● EXERCISE REQUIREMENTS: Output everything in the listing exactly.

● COLLECTED DATA:
────────

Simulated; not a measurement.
{"formula": "Na2CaHfH8", "space_group": "I-4", "property": "refractive index and optical absorption", "method": {"name": "r²SCAN by independent particles, moved to HSE06's gap, without excitons, local fields, phonons or spin–orbit coupling", "program": "dft", "known_error": "In our tests on 54 crystals with direct gaps over 1.2 eV, it missed the refractive index measured below the gap by 3% on average, while Abbe numbers were about a quarter too high, and absorption near the edge was often only half the measured."}, "notes": ["The onsets share the error of HSE06's gap. In our tests on 150 semiconductors to which it gave 1 to 4 eV, HSE06 missed the measured gap by 0.3 eV on average, and was up to about 1 eV too narrow in ionic ones.", "Coordinates of k are in the reciprocal axes of the conventional cell.", "The remaining notes are on the crystal's structure and ground state.", "The gap in r²SCAN is typically 20 to 30% too narrow, by our tests."], "values": {"refractive_index_at_long_wavelengths": 1.84, "electronic_permittivity": 3.4, "refractive_index_at_589_nm": 1.9, "birefringence_at_long_wavelengths": 0.013, "birefringence_at_589_nm": 0.004, "abbe_number": 20, "onset_of_direct_absorption_at_1_per_μm_eV": 4.11, "onset_above_band_gap_eV": 0.61, "onset_of_direct_absorption_at_10_per_μm_eV": 4.29, "direct_absorption_at_589_nm_per_μm": 0, "efficiency_of_an_ideal_solar_cell_0.5_μm_thick_by_direct_absorption_percent": 0.0}, "structure": {"cell": {"a": 5.398, "c": 9.723}, "sites": [["Na", "2a", 0, 0, 0], ["Na", "2c", 0, 0.5, 0.25], ["Ca", "2b", 0, 0, 0.5], ["Hf", "2d", 0, 0.5, 0.75], ["H", "8g", 0.1415, 0.3398, 0.9127], ["H", "8g", 0.1906, 0.2145, 0.6807]], "relaxed_in": "r²SCAN", "starting_structure": "a calculated one, made by putting other elements into a structure from the Materials Project or the Crystallography Open Database and relaxing it with the learned potential PET-OMat"}, "ground_state": {"method": "r²SCAN", "program": "dft", "energy_above_hull_meV_per_atom": 69, "magnetic_order": "none"}, "notes_on_the_results": {"notes": ["Every transition is moved up by 0.73 eV, which makes the least direct gap 4.11 eV, as in HSE06. The band gap in HSE06 is 3.51 eV, and without phonons nothing is absorbed between the two.", "The transition across r²SCAN's least direct gap, at the zone-boundary point k = (0, 0, 1), is weak: its Kane energy 2|p|²/m is 0.35 eV, as a mean over polarisations (0.53 across c and 0.00 along c). That is summed over the 2 transitions within about 0.03 eV of the lowest. The first transition at that point whose mean Kane energy is 1 eV or more lies 0.66 eV higher.", "Some polarisation reaches 1 per μm at 4.11 eV, and at 4.21 eV all of them do, a spread of 0.10 eV. By axis, it is first reached at 4.11 eV across c and 4.21 eV along c.", "Up to 11 eV, the mean ε₂, smoothed by 0.1 eV, has peaks of 2.0 at 4.6 eV, 5.1 at 6.7 eV, 3.7 at 9.0 eV and 4.0 at 10.0 eV."]}, "run_times": {"this_property": ["HSE06 single point with band energies (12 atoms, 75 k-points, bands at 5 k-points): 23 s on 16 vCPUs (Intel Xeon).", "r²SCAN single point with independent-particle optics (12 atoms, 128 k-points, 74 bands, k·p interpolation between the k-points): 26 s on 4 vCPUs (AMD EPYC).", "r²SCAN single point with independent-particle optics (12 atoms, 128 k-points, 1 k-point for the optics, 29 empty bands): 11 s on 4 vCPUs (AMD EPYC).", "Together these used 8.6 vCPU-minutes."]}}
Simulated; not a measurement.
{"formula": "Gd2Tl", "space_group": "P6_3/mmc", "property": "Mössbauer parameters", "of": {"nucleus": "155Gd"}, "method": {"name": "r²SCAN", "program": "dft", "known_error": "In our tests its isomer shifts missed 17 measured ones by 0.02 mm/s on average, of a range of 0.7."}, "notes": ["The parameters are for atoms at rest. Velocities are for the γ ray of 86.5 keV. The coupling is eQVzz, for the ground level's tabulated quadrupole moment Q of +1270 mb (Stone, IAEA, INDC(NDS)-0833, 2021). A site's number counts its element's sites in the structure's order.", "The isomer shift is against a source in SmPd₃, from the density at the nucleus by a straight line that is fitted to the measured shifts of 17 sites. Thirteen of those sites are in closely related silicides, and none is in an oxide. In our tests on three metals, Vzz was 0.4 to 1.6 times the measured one.", "Spin–orbit coupling is left out, which can move the gradients at and beside Gd and Tl. In our tests it moved some heavy elements' by next to nothing, and Bi's in Bi₂Se₃ by over half.", "The gradients are those of the magnetic state, whose order, uneven filling of the orbitals or slight distortion can give a site a gradient or an asymmetry that the structure's symmetry forbids.", "Where the asymmetry is near 1, the signs and Vzz's axis say little.", "The remaining notes are on the crystal's structure and ground state.", "r²SCAN can choose the wrong magnetic order in a metal."], "caution": "The crystal's structure or ground state is in some doubt; see the notes after the results.", "values": {"sites": {"Gd1": {"isomer_shift_mm_per_s": 0.26, "quadrupole_coupling_mm_per_s": -1.04, "Vzz_1e21_V_per_m2": -2.36, "asymmetry": 0.91, "Vzz_axis": "towards a neighbouring Tl"}, "Gd2": {"isomer_shift_mm_per_s": 0.37, "quadrupole_coupling_mm_per_s": -2.99, "Vzz_1e21_V_per_m2": -6.8, "asymmetry": 0.08, "Vzz_axis": "at right angles to c"}}, "mean_isomer_shift_mm_per_s": 0.32}, "structure": {"cell": {"a": 5.457, "c": 6.757}, "sites": [["Gd", "2a", 0, 0, 0], ["Gd", "2c", "1/3", "2/3", 0.25], ["Tl", "2d", "1/3", "2/3", 0.75]], "relaxed_in": "r²SCAN", "starting_structure": "a measured one from the Crystallography Open Database"}, "ground_state": {"method": "r²SCAN", "program": "dft", "energy_above_hull_meV_per_atom": 0, "magnetic_order": "antiferromagnetic"}, "notes_on_the_results": {"notes": ["No hyperfine field is given, since in our tests at Eu and Gd its contact part was 3 to 8 times the whole measured field.", "The remaining notes are on the crystal's structure and ground state.", "In its magnetic order, a distortion strains the crystal by up to 1.0% and shifts atoms by up to 0.04 Å, which is averaged out in the structure that is given."]}, "run_times": {"this_property": ["r²SCAN single point with electric field gradients, 2 runs (12 atoms, spin-polarised): 49 s (280 k-points) and 62 s (540 k-points) on 16 vCPUs (AMD EPYC)."]}}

────────

● FINISHED TASK:
Simulated; not a measurement.
{"formula": "Na2CaHfH8", "space_group": "I-4", "property": "refractive index and optical absorption", "method": {"name": "r²SCAN by independent particles, moved to HSE06's gap, without excitons, local fields, phonons or spin–orbit coupling", "program": "dft", "known_error": "In our tests on 54 crystals with direct gaps over 1.2 eV, it missed the refractive index measured below the gap by 3% on average, while Abbe numbers were about a quarter too high, and absorption near the edge was often only half the measured."}, "notes": ["The onsets share the error of HSE06's gap. In our tests on 150 semiconductors to which it gave 1 to 4 eV, HSE06 missed the measured gap by 0.3 eV on average, and was up to about 1 eV too narrow in ionic ones.", "Coordinates of k are in the reciprocal axes of the conventional cell.", "The remaining notes are on the crystal's structure and ground state.", "The gap in r²SCAN is typically 20 to 30% too narrow, by our tests."], "values": {"refractive_index_at_long_wavelengths": 1.84, "electronic_permittivity": 3.4, "refractive_index_at_589_nm": 1.9, "birefringence_at_long_wavelengths": 0.013, "birefringence_at_589_nm": 0.004, "abbe_number": 20, "onset_of_direct_absorption_at_1_per_μm_eV": 4.11, "onset_above_band_gap_eV": 0.61, "onset_of_direct_absorption_at_10_per_μm_eV": 4.29, "direct_absorption_at_589_nm_per_μm": 0, "efficiency_of_an_ideal_solar_cell_0.5_μm_thick_by_direct_absorption_percent": 0.0}, "structure": {"cell": {"a": 5.398, "c": 9.723}, "sites": [["Na", "2a", 0, 0, 0], ["Na", "2c", 0, 0.5, 0.25], ["Ca", "2b", 0, 0, 0.5], ["Hf", "2d", 0, 0.5, 0.75], ["H", "8g", 0.1415, 0.3398, 0.9127], ["H", "8g", 0.1906, 0.2145, 0.6807]], "relaxed_in": "r²SCAN", "starting_structure": "a calculated one, made by putting other elements into a structure from the Materials Project or the Crystallography Open Database and relaxing it with the learned potential PET-OMat"}, "ground_state": {"method": "r²SCAN", "program": "dft", "energy_above_hull_meV_per_atom": 69, "magnetic_order": "none"}, "notes_on_the_results": {"notes": ["Every transition is moved up by 0.73 eV, which makes the least direct gap 4.11 eV, as in HSE06. The band gap in HSE06 is 3.51 eV, and without phonons nothing is absorbed between the two.", "The transition across r²SCAN's least direct gap, at the zone-boundary point k = (0, 0, 1), is weak: its Kane energy 2|p|²/m is 0.35 eV, as a mean over polarisations (0.53 across c and 0.00 along c). That is summed over the 2 transitions within about 0.03 eV of the lowest. The first transition at that point whose mean Kane energy is 1 eV or more lies 0.66 eV higher.", "Some polarisation reaches 1 per μm at 4.11 eV, and at 4.21 eV all of them do, a spread of 0.10 eV. By axis, it is first reached at 4.11 eV across c and 4.21 eV along c.", "Up to 11 eV, the mean ε₂, smoothed by 0.1 eV, has peaks of 2.0 at 4.6 eV, 5.1 at 6.7 eV, 3.7 at 9.0 eV and 4.0 at 10.0 eV."]}, "run_times": {"this_property": ["HSE06 single point with band energies (12 atoms, 75 k-points, bands at 5 k-points): 23 s on 16 vCPUs (Intel Xeon).", "r²SCAN single point with independent-particle optics (12 atoms, 128 k-points, 74 bands, k·p interpolation between the k-points): 26 s on 4 vCPUs (AMD EPYC).", "r²SCAN single point with independent-particle optics (12 atoms, 128 k-points, 1 k-point for the optics, 29 empty bands): 11 s on 4 vCPUs (AMD EPYC).", "Together these used 8.6 vCPU-minutes."]}}
Simulated; not a measurement.
{"formula": "Gd2Tl", "space_group": "P6_3/mmc", "property": "Mössbauer parameters", "of": {"nucleus": "155Gd"}, "method": {"name": "r²SCAN", "program": "dft", "known_error": "In our tests its isomer shifts missed 17 measured ones by 0.02 mm/s on average, of a range of 0.7."}, "notes": ["The parameters are for atoms at rest. Velocities are for the γ ray of 86.5 keV. The coupling is eQVzz, for the ground level's tabulated quadrupole moment Q of +1270 mb (Stone, IAEA, INDC(NDS)-0833, 2021). A site's number counts its element's sites in the structure's order.", "The isomer shift is against a source in SmPd₃, from the density at the nucleus by a straight line that is fitted to the measured shifts of 17 sites. Thirteen of those sites are in closely related silicides, and none is in an oxide. In our tests on three metals, Vzz was 0.4 to 1.6 times the measured one.", "Spin–orbit coupling is left out, which can move the gradients at and beside Gd and Tl. In our tests it moved some heavy elements' by next to nothing, and Bi's in Bi₂Se₃ by over half.", "The gradients are those of the magnetic state, whose order, uneven filling of the orbitals or slight distortion can give a site a gradient or an asymmetry that the structure's symmetry forbids.", "Where the asymmetry is near 1, the signs and Vzz's axis say little.", "The remaining notes are on the crystal's structure and ground state.", "r²SCAN can choose the wrong magnetic order in a metal."], "caution": "The crystal's structure or ground state is in some doubt; see the notes after the results.", "values": {"sites": {"Gd1": {"isomer_shift_mm_per_s": 0.26, "quadrupole_coupling_mm_per_s": -1.04, "Vzz_1e21_V_per_m2": -2.36, "asymmetry": 0.91, "Vzz_axis": "towards a neighbouring Tl"}, "Gd2": {"isomer_shift_mm_per_s": 0.37, "quadrupole_coupling_mm_per_s": -2.99, "Vzz_1e21_V_per_m2": -6.8, "asymmetry": 0.08, "Vzz_axis": "at right angles to c"}}, "mean_isomer_shift_mm_per_s": 0.32}, "structure": {"cell": {"a": 5.457, "c": 6.757}, "sites": [["Gd", "2a", 0, 0, 0], ["Gd", "2c", "1/3", "2/3", 0.25], ["Tl", "2d", "1/3", "2/3", 0.75]], "relaxed_in": "r²SCAN", "starting_structure": "a measured one from the Crystallography Open Database"}, "ground_state": {"method": "r²SCAN", "program": "dft", "energy_above_hull_meV_per_atom": 0, "magnetic_order": "antiferromagnetic"}, "notes_on_the_results": {"notes": ["No hyperfine field is given, since in our tests at Eu and Gd its contact part was 3 to 8 times the whole measured field.", "The remaining notes are on the crystal's structure and ground state.", "In its magnetic order, a distortion strains the crystal by up to 1.0% and shifts atoms by up to 0.04 Å, which is averaged out in the structure that is given."]}, "run_times": {"this_property": ["r²SCAN single point with electric field gradients, 2 runs (12 atoms, spin-polarised): 49 s (280 k-points) and 62 s (540 k-points) on 16 vCPUs (AMD EPYC)."]}}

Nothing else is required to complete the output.